━━ Selected text ━━

The client wants to show a mobile screen for a bank account with the last 5 transactions. So the query asks for:

  • The account name — with name
  • Whether there are earlier transactions which would require a “Next Page” button — with hasNextPage
  • The dates and amounts for the recent transactions — with date and amount

Static Query Analysis

We run through the query line by line, from top to bottom, while keeping a pointer to the relevant part of the schema at all times. As we go, we keep track of counts of the GraphQL types and fields.

  • For Type Counts, we’re keeping track of how many times at most this type might be returned in the response.
  • For Field Counts, we’re keeping track of how many times at most the resolver function for this field might be called in the GraphQL execution engine.

We start with the first line:

query fetchPage {

With the keyword query in the input, we look in the schema for the ‘query root operation type’:

schema {
  query: Query
  mutation: Mutation
}

… and from there we find the Query type:

type Query {
   ...

━━━

» Complete the following:
- 1) Using the text on static query analysis, answer these questions.
(a) How many transactions does the client want to show on the mobile screen?
(b) What do Type Counts keep track of?
(c) Which type is found from the schema's ‘query root operation type’?
- 2) List every field name that the text on static query analysis introduces with the word "with" in its bulleted list of what the query asks for.

━━ Given information ━━

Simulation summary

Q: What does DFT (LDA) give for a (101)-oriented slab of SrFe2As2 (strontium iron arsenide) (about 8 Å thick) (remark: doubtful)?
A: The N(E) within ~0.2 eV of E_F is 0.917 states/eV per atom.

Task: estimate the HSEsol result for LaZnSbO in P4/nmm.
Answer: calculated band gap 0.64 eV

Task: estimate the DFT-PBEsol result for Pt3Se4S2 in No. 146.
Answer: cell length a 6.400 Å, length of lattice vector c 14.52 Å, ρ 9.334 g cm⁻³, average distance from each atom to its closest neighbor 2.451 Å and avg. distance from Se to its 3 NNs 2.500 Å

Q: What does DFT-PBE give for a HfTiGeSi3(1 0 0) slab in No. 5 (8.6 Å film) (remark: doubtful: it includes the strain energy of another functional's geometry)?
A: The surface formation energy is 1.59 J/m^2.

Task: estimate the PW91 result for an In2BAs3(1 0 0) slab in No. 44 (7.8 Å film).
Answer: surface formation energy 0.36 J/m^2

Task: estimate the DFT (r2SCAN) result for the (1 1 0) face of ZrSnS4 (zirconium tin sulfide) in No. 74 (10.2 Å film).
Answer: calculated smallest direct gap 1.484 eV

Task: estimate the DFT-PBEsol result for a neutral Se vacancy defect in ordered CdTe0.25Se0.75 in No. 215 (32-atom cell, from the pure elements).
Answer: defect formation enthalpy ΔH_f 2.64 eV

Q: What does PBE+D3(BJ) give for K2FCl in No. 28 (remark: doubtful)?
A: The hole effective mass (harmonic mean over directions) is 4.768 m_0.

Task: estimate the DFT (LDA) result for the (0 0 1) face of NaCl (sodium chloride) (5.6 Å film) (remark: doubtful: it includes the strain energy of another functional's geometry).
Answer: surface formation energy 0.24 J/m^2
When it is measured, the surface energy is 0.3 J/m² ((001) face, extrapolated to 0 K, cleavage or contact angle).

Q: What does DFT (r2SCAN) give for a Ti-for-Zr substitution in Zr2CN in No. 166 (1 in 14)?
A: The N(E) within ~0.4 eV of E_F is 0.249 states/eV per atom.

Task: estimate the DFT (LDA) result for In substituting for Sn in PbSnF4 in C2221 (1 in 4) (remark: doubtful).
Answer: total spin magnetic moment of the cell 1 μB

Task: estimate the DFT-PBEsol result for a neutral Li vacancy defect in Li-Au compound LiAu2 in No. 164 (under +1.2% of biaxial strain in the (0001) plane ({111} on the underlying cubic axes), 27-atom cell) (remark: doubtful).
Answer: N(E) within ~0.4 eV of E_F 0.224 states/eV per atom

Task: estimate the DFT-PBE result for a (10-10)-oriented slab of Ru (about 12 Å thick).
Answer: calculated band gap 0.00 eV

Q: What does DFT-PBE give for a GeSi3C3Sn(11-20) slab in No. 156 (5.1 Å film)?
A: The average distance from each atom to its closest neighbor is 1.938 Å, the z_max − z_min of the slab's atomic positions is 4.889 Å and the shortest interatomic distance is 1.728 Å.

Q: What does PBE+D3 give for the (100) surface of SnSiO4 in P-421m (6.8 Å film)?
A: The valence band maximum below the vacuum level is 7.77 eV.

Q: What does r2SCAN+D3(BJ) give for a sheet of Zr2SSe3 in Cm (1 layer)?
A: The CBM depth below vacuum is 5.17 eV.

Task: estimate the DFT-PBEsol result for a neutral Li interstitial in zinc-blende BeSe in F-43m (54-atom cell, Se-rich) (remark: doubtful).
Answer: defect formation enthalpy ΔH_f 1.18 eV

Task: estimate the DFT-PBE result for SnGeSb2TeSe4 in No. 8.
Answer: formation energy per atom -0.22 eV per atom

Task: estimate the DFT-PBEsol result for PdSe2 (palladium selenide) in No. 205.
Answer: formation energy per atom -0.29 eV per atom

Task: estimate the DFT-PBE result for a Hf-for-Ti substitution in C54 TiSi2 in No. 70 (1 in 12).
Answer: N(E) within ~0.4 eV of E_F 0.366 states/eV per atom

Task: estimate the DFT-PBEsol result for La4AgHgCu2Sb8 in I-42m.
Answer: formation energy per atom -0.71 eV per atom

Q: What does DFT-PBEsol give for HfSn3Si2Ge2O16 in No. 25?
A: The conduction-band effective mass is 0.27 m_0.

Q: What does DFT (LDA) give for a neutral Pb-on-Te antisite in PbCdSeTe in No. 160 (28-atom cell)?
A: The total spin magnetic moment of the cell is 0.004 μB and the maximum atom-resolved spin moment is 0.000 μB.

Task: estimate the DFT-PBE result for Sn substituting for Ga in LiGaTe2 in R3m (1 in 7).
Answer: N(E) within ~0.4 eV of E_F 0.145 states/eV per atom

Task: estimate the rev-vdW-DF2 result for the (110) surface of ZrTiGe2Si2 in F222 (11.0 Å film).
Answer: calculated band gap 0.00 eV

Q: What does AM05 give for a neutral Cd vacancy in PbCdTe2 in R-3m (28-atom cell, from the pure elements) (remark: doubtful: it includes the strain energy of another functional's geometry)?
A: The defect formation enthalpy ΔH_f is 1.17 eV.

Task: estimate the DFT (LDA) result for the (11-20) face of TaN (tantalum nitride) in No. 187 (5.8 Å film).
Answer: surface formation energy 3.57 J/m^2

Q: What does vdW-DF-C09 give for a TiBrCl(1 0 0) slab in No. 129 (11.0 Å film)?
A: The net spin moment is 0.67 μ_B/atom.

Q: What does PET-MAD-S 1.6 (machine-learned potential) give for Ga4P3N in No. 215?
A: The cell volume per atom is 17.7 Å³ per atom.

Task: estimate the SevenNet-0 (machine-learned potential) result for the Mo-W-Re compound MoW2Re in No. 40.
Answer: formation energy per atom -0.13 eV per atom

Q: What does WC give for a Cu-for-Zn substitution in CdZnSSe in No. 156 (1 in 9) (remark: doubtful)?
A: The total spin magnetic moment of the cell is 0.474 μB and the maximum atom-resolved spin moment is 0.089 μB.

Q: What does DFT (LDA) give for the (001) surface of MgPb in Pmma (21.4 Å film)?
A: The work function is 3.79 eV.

━━━
━━ Given information ━━

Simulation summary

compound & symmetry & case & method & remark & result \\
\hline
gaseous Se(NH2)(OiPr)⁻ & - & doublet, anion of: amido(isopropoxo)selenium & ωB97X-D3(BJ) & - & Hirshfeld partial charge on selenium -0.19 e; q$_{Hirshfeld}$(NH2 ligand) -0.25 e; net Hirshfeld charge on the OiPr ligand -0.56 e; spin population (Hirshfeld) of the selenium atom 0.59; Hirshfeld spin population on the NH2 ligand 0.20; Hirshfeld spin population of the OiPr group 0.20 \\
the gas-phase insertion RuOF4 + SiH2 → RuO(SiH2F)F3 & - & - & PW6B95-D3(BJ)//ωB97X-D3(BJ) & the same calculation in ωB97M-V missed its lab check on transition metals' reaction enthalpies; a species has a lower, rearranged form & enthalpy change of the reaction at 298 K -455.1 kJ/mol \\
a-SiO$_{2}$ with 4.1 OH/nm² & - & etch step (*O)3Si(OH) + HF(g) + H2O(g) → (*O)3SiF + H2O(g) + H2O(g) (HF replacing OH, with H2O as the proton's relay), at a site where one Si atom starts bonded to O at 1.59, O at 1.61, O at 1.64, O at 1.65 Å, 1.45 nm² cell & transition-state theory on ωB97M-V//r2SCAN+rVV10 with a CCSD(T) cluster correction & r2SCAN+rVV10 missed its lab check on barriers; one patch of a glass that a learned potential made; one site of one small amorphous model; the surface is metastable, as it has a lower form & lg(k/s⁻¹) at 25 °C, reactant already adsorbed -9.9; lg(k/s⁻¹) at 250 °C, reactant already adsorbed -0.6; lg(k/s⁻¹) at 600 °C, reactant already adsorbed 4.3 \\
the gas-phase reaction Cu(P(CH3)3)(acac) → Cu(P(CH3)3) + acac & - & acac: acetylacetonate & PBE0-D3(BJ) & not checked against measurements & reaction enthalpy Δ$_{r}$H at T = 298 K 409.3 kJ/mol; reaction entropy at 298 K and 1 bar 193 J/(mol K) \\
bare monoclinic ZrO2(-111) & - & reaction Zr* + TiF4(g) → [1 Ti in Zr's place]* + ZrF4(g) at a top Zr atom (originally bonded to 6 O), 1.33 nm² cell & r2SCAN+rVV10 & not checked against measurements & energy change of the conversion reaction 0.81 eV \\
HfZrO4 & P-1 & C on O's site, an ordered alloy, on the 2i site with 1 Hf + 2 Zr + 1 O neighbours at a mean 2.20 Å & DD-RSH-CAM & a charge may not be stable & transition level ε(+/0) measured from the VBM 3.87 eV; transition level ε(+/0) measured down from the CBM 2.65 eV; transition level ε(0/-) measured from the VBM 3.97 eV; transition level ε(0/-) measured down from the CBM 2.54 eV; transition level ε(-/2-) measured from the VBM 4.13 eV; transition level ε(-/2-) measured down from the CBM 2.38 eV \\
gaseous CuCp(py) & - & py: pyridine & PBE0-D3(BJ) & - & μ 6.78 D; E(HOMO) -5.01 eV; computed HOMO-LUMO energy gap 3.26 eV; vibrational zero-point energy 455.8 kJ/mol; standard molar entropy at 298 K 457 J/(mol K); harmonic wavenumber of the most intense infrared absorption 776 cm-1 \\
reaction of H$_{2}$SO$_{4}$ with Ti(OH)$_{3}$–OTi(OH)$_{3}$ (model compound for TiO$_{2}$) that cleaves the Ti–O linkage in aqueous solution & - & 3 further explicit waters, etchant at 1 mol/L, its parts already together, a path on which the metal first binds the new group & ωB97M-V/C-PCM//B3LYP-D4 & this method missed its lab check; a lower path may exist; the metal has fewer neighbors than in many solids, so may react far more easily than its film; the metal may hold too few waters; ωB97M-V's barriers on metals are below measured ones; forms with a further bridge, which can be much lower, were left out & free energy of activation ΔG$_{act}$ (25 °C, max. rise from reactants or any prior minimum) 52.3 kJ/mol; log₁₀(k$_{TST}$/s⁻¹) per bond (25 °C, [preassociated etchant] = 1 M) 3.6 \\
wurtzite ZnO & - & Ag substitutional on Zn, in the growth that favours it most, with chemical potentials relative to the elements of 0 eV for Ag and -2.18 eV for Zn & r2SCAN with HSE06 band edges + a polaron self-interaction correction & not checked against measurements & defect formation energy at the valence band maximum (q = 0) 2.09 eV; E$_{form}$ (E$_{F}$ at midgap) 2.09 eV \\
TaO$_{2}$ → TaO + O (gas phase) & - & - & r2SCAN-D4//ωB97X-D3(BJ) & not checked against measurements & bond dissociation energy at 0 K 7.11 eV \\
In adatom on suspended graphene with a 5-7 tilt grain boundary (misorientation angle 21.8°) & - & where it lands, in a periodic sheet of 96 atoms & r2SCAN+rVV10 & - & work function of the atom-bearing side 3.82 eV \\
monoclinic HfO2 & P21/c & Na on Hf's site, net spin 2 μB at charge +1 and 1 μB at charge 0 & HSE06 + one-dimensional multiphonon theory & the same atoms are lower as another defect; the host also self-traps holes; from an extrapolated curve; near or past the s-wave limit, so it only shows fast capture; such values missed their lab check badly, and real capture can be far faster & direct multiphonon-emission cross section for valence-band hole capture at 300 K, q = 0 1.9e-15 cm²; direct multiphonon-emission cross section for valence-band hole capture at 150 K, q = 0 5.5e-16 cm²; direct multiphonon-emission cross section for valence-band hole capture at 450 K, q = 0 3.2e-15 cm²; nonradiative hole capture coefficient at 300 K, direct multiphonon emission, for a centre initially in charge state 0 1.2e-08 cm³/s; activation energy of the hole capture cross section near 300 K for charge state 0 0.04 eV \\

━━━
━━ Given information ━━

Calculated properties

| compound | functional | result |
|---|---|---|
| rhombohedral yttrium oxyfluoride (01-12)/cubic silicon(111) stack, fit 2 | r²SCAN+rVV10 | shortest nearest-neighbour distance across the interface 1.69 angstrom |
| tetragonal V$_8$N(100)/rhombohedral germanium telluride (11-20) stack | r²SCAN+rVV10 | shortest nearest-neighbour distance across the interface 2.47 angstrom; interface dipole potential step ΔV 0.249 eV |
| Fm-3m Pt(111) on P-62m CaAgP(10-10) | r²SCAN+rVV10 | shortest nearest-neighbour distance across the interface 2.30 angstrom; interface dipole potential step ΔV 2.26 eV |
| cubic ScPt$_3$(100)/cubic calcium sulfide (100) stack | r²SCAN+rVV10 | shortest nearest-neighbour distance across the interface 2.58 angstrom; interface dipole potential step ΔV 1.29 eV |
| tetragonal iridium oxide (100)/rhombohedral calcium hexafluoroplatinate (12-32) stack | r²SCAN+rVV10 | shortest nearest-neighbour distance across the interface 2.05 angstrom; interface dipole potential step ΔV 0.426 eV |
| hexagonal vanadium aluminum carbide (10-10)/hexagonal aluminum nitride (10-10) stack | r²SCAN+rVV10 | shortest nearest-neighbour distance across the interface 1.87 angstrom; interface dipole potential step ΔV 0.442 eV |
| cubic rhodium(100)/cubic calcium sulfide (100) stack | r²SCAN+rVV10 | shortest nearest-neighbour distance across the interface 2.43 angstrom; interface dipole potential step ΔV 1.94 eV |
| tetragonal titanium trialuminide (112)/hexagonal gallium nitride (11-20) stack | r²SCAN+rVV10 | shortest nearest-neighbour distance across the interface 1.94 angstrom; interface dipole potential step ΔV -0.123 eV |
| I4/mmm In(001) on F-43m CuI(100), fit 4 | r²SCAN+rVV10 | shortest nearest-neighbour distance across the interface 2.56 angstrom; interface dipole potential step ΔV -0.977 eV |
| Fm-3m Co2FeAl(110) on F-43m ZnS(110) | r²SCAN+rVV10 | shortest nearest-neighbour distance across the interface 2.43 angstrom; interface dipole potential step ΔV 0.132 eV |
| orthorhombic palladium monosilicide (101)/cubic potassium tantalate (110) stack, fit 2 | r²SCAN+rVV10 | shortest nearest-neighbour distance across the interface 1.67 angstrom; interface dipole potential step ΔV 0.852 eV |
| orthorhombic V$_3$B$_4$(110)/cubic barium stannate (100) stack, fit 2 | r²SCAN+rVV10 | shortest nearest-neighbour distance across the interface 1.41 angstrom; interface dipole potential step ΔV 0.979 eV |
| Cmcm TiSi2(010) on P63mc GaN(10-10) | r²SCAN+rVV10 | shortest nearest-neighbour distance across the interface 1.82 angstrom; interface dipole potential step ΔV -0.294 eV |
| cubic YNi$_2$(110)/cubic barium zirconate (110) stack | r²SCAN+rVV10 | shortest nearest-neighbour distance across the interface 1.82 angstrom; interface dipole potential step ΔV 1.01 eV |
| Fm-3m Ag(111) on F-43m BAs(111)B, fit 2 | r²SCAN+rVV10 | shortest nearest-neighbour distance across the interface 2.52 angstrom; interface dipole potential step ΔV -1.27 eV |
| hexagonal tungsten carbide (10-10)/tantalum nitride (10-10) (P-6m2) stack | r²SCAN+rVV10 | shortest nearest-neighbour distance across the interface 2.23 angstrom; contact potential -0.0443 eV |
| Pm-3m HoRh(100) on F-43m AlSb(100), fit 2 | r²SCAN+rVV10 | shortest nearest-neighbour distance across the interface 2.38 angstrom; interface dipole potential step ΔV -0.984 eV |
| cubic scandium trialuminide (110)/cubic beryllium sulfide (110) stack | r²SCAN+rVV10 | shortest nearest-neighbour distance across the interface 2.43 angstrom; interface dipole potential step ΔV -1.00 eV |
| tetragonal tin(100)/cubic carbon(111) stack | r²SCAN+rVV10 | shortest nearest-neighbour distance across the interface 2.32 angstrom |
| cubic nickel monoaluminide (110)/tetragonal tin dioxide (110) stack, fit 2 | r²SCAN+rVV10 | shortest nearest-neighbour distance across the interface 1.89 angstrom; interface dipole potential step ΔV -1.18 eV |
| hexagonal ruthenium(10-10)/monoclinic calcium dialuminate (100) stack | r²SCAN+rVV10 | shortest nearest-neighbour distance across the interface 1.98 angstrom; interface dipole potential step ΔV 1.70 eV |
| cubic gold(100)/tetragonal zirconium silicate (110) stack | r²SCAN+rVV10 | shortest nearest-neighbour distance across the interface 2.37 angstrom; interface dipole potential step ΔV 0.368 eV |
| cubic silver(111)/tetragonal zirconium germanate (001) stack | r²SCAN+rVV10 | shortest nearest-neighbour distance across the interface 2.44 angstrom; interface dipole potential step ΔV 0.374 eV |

━━━

» Solutions to the exercise:
- 1)
(a) The last 5.
(b) How many times at most a type might be returned in the response.
(c) The Query type.

- 2)
- name
- hasNextPage
- date
- amount